Thailand's economic growth is anticipated to expand by 4.2% next year, driven by domestic economic engines such as public investment and consumer spending, says Bank of Ayudhya (BAY).
Despite being reduced from 4.7% projected for this year, economic growth prospects in 2019 will shift towards domestic demand-led growth rather than the export-led growth seen this year, said Somprawin Manprasert, BAY's research chief economist, during a seminar titled "Krungsri Business Forum 2018: Blue Ocean Shift: New Approaches in Digital Economy."
Public investment is forecast to expand by 9% next year, up from this year's estimate of 7%, and this will help shore up private investment momentum by 4.8% in 2019 from this year's 4.3% projection, said Mr Somprawin.
Government spending for infrastructure investment projects is expected to increase by four times over the next two years as there are numerous projects in the pipeline, he said.

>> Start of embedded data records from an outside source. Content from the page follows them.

Relaxed structures: AgInPCl

Hydrostatic pressure was applied to AgInPCl. The atoms and the lattice relaxed at each pressure.

AgInPCl (P-6m2), at 2 GPa, relaxed in PBE (ABINIT):
{"group": "P-6m2", "cell": {"a": 4.592, "c": 5.54}, "sites": [["Ag", "1b", 0, 0, 0.5], ["Cl", "1a", 0, 0, 0], ["In", "1c", "1/3", "2/3", 0], ["P", "1d", "1/3", "2/3", 0.5]]}

AgInPCl (P-6m2), at 4 GPa, relaxed in PBE (ABINIT):
{"group": "P-6m2", "cell": {"a": 4.529, "c": 5.483}, "sites": [["Ag", "1b", 0, 0, 0.5], ["Cl", "1a", 0, 0, 0], ["In", "1c", "1/3", "2/3", 0], ["P", "1d", "1/3", "2/3", 0.5]]}

AgInPCl (P-6m2), at 6 GPa, relaxed in PBE (ABINIT):
{"group": "P-6m2", "cell": {"a": 4.477, "c": 5.435}, "sites": [["Ag", "1b", 0, 0, 0.5], ["Cl", "1a", 0, 0, 0], ["In", "1c", "1/3", "2/3", 0], ["P", "1d", "1/3", "2/3", 0.5]]}
Relaxed structures from a DFT study of a free-standing (111) film of 3 cation layers cut from polar orthorhombic (Pca21) ZrO2; polar axis c, in-plane lattice relaxed, with areas as cut, bare, faces named by its polarization as cut

They can include metastable forms, forms that only their symmetry keeps from distorting, and reference structures, such as a clean host or a free molecule. Many lattices were held, and may come from another functional. Learned potentials proposed many of the starting structures, and made any amorphous part.

A film (24 O and 12 Zr atoms), relaxed in r2SCAN+rVV10 with the lattice free:
36
Lattice="6.8498 0.0143 0 3.4227 5.9347 0 0 0 22.3" pbc="T T F"
O 5.05 5.403 6.98
O 3.348 2.285 7.063
O 8.367 5.484 7.056
O 6.637 2.351 7.241
Zr 3.31 4.387 7.631
Zr 4.971 1.394 8.036
Zr 1.541 1.41 8.06
Zr 6.697 4.342 8.061
O 8.527 3.46 8.576
O 6.773 0.205 8.839
O 4.845 3.552 8.822
O 3.205 0.363 8.894
O 5.054 1.45 10.185
O 1.452 1.567 10.261
O 6.786 4.181 10.273
O 3.134 4.27 10.651
Zr 3.255 0.395 10.985
Zr 6.681 0.365 11.138
Zr 4.936 3.383 11.161
Zr 8.363 3.354 11.316
O 5.056 5.399 11.648
O 3.316 2.168 12.039
O 8.255 5.503 12.028
O 6.563 2.298 12.115
O 8.413 3.385 13.406
O 6.773 0.197 13.478
O 4.845 3.544 13.461
O 3.09 0.29 13.723
Zr 3.228 2.325 14.24
Zr 8.342 5.342 14.239
Zr 6.647 2.353 14.264
Zr 4.88 5.283 14.669
O 4.981 1.397 15.059
O 1.42 1.45 15.237
O 6.674 4.2 15.244
O 3.14 4.266 15.32

Relaxed structures from a DFT study of gaseous Rh(NH2)(chd); name: amido(1,3-cyclohexadiene)rhodium

They can include metastable forms and fragments. An ion may have rearranged or come apart. Learned potentials proposed many of the starting structures.

The neutral form of Rh(NH2)(chd) (6 C, 10 H, 1 N and 1 Rh atoms, singlet), relaxed in ωB97X-D3(BJ):
18
pbc="F F F"
Rh -0.515 -0.367 1.18
N -2.341 -0.886 1.396
H -2.694 -1.125 2.316
H -3.116 -0.838 0.749
C -0.047 0.699 -1.478
C 0.685 -0.658 -1.43
C 1.084 -1.006 -0.005
C 1.553 -0.003 0.893
C 0.812 1.209 0.879
C -0.267 1.237 -0.072
H 0.525 1.443 -2.061
H -1.022 0.595 -1.977
H 0.032 -1.458 -1.812
H 1.583 -0.652 -2.073
H 1.478 -2.018 0.142
H 2.267 -0.216 1.694
H 0.961 1.978 1.642
H -0.976 2.067 0.017

The cation of Rh(NH2)(chd) (6 C, 10 H, 1 N and 1 Rh atoms, charge +1, doublet), relaxed in ωB97X-D3(BJ):
18
pbc="F F F"
Rh -0.594 -0.798 0.886
N -2.326 -0.545 1.566
H -2.788 -1.256 2.13
H -2.912 0.279 1.487
C 0.028 0.657 -1.527
C 0.811 -0.663 -1.483
C 1.478 -0.904 -0.148
C 1.495 0.007 0.893
C 0.434 0.991 0.961
C -0.469 1.011 -0.14
H 0.667 1.485 -1.878
H -0.814 0.585 -2.229
H 0.146 -1.521 -1.708
H 1.586 -0.703 -2.268
H 2.126 -1.784 -0.069
H 2.144 -0.149 1.76
H 0.327 1.636 1.837
H -1.338 1.674 -0.068

The anion of Rh(NH2)(chd) (6 C, 10 H, 1 N and 1 Rh atoms, charge -1, doublet), relaxed in ωB97X-D3(BJ):
18
pbc="F F F"
Rh -0.526 -0.327 1.288
N -2.45 -0.813 1.614
H -2.693 -1.737 1.957
H -3.17 -0.546 0.953
C -0.065 0.668 -1.492
C 0.683 -0.685 -1.384
C 1.051 -1.019 0.057
C 1.537 0.017 0.921
C 0.833 1.263 0.825
C -0.202 1.357 -0.142
H 0.466 1.327 -2.213
H -1.073 0.51 -1.913
H 0.054 -1.499 -1.785
H 1.596 -0.66 -2.015
H 1.488 -2.019 0.193
H 2.283 -0.154 1.705
H 1.006 2.052 1.566
H -0.818 2.266 -0.135

Relaxed surfaces of ZnCdS2 (P-4m2)

Miller indices refer to the conventional cell with roughly a = 4.0 Å, c = 5.7 Å. A slab's termination, or an adsorbate's site, needn't be the most stable one. Unless it was free, the lattice is the bulk crystal's, which may come from another functional.

A (100) slab (4 Cd, 8 S and 4 Zn atoms), relaxed in r2SCAN with the first 8 atoms held:
16
Lattice="3.9553 0 0 0 5.7039 0 0 0 28.2235" pbc="T T F"
Zn 0 0 11.145
S 1.978 1.278 11.145
Cd 1.978 2.852 13.123
S 0 4.426 13.123
Zn 0 0 15.101
S 1.978 1.278 15.101
Cd 1.978 2.852 17.078
S 0 4.426 17.078
S 1.978 1.272 7.024
Zn 0 0.319 7.645
Cd 1.978 2.777 9.051
S 0 4.36 9.22
S 1.978 1.271 19.067
Zn 0 5.675 19.111
Cd 1.978 3.195 20.622
S 0 4.537 21.122

A (112) slab (7 Cd, 14 S and 7 Zn atoms), relaxed in r2SCAN:
28
Lattice="5.5936 0 0 0 7.9889 0 0 0 26.5686" pbc="T T F"
S 1.512 7.911 7.082
S 1.263 4.171 7.257
Cd 2.492 2.091 7.682
Zn 2.482 5.998 7.785
Cd 0.084 0.07 9.154
Zn 0.063 4.06 9.239
S 4.258 5.96 9.223
S 4.275 2.166 9.415
S 1.462 4.002 11.169
Zn 2.856 2.099 11.307
Cd 2.846 6.122 11.329
S 1.428 0.224 11.356
S 4.268 2.047 13.175
Zn 0.075 0.156 13.284
Cd 0.079 4.15 13.284
S 4.268 6.253 13.393
S 1.428 0.088 15.212
Cd 2.846 2.179 15.239
Zn 2.856 6.202 15.261
S 1.462 4.298 15.399
S 4.275 6.135 17.154
S 4.258 2.341 17.346
Zn 0.063 4.24 17.33
Cd 0.084 0.242 17.415
Zn 2.482 2.302 18.783
Cd 2.492 6.21 18.887
S 1.263 4.129 19.312
S 1.512 0.39 19.487

A (001) slab (6 Cd, 12 S and 6 Zn atoms), relaxed in r2SCAN:
24
Lattice="5.5936 0 0 0 5.5936 0 0 0 31.4917" pbc="T T F"
Zn 0 0 8.251
S 1.5 1.5 8.414
S 4.093 4.093 8.414
Cd 2.797 0 10.033
Cd 0 2.797 10.033
S 4.199 1.395 11.613
S 1.395 4.199 11.613
Zn 0 0 12.899
Zn 2.797 2.797 12.886
S 1.4 1.4 14.171
S 4.193 4.193 14.171
Cd 2.797 0 15.746
Cd 0 2.797 15.746
S 4.197 1.397 17.32
S 1.397 4.197 17.32
Zn 0 0 18.606
Zn 2.797 2.797 18.593
S 1.402 1.402 19.879
S 4.191 4.191 19.879
Cd 2.797 0 21.459
Cd 0 2.797 21.459
S 4.297 1.296 23.078
S 1.296 4.297 23.078
Zn 2.797 2.797 23.241

Relaxed structures: NbW8

In NbW8, every W atom was replaced by Mo, Ta or Pt. Each began in the structure of NbW8, and the atoms and the lattice relaxed within its symmetry.

NbW8 (I4/mmm), relaxed in OFR2 (VASP):
{"group": "I4/mmm", "cell": {"a": 9.512, "c": 3.172}, "sites": [["Nb", "2a", 0, 0, 0], ["W", "8h", 0.1684, 0.1684, 0.5], ["W", "8i", 0, 0.3341, 0]]}

NbMo8 (I4/mmm), relaxed in OFR2 (VASP):
{"group": "I4/mmm", "cell": {"a": 9.459, "c": 3.151}, "sites": [["Mo", "8h", 0.1688, 0.1688, 0.5], ["Mo", "8i", 0, 0.3346, 0], ["Nb", "2a", 0, 0, 0]]}

NbTa8 (I4/mmm), relaxed in OFR2 (VASP):
{"group": "I4/mmm", "cell": {"a": 9.87, "c": 3.287}, "sites": [["Nb", "2a", 0, 0, 0], ["Ta", "8h", 0.1663, 0.1663, 0.5], ["Ta", "8i", 0, 0.3339, 0]]}

NbPt8 (I4/mmm), relaxed in OFR2 (VASP):
{"group": "I4/mmm", "cell": {"a": 8.366, "c": 3.921}, "sites": [["Nb", "2a", 0, 0, 0], ["Pt", "8h", 0.1626, 0.1626, 0.5], ["Pt", "8i", 0, 0.3299, 0]]}

NbTa8 (I4/mmm), held on the lattice of NbW8, relaxed in r2SCAN (VASP):
{"group": "I4/mmm", "cell": {"a": 9.557, "c": 3.186}, "sites": [["Nb", "2a", 0, 0, 0], ["Ta", "8h", 0.166, 0.166, 0.5], ["Ta", "8i", 0, 0.3339, 0]]}

NbTa8 (I4/mmm), held on the lattice of NbW8, relaxed in PBEsol (GPAW):
{"group": "I4/mmm", "cell": {"a": 9.496, "c": 3.166}, "sites": [["Nb", "2a", 0, 0, 0], ["Ta", "8h", 0.166, 0.166, 0.5], ["Ta", "8i", 0, 0.3338, 0]]}

NbTa8 (I4/mmm), held on the lattice of NbW8, relaxed in OFR2 (VASP):
{"group": "I4/mmm", "cell": {"a": 9.512, "c": 3.172}, "sites": [["Nb", "2a", 0, 0, 0], ["Ta", "8h", 0.1661, 0.1661, 0.5], ["Ta", "8i", 0, 0.3338, 0]]}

Consumer demand is expected to strengthen on the back of Thailand's economic recovery, resulting in solid consumer spending, said Mr Somprawin.
Although the tourism industry is projected to expand by 9% next year, down from this year's estimate of 11%, the number of tourist arrivals should be higher than 40 million, he said.
Unwinding monetary policy is another factor poised to affect the economy as a hike in the policy interest rates of several countries and lower supply of monetary stimulus programmes will induce capital outflows and foreign exchange rate volatility, said Mr Somprawin.
The Bank of Thailand's Monetary Policy Committee is expected to raise the benchmark interest rate by 25 basis points this year, with another quarter-basis-point hike expected in next year's first quarter, he said.
"The fundamentals of the economy are ready to deal with rising interest rates," said Mr Somprawin.
"The rate hike will not have a negative effect on the economy, but rather points towards an economic recovery and growth momentum. In addition, the rate hike will help support medium and long-term stability in the financial sector."
If the policy interest rate remains low, there could be further speculation in some sectors as people partake in search-for-yield behaviour, he said.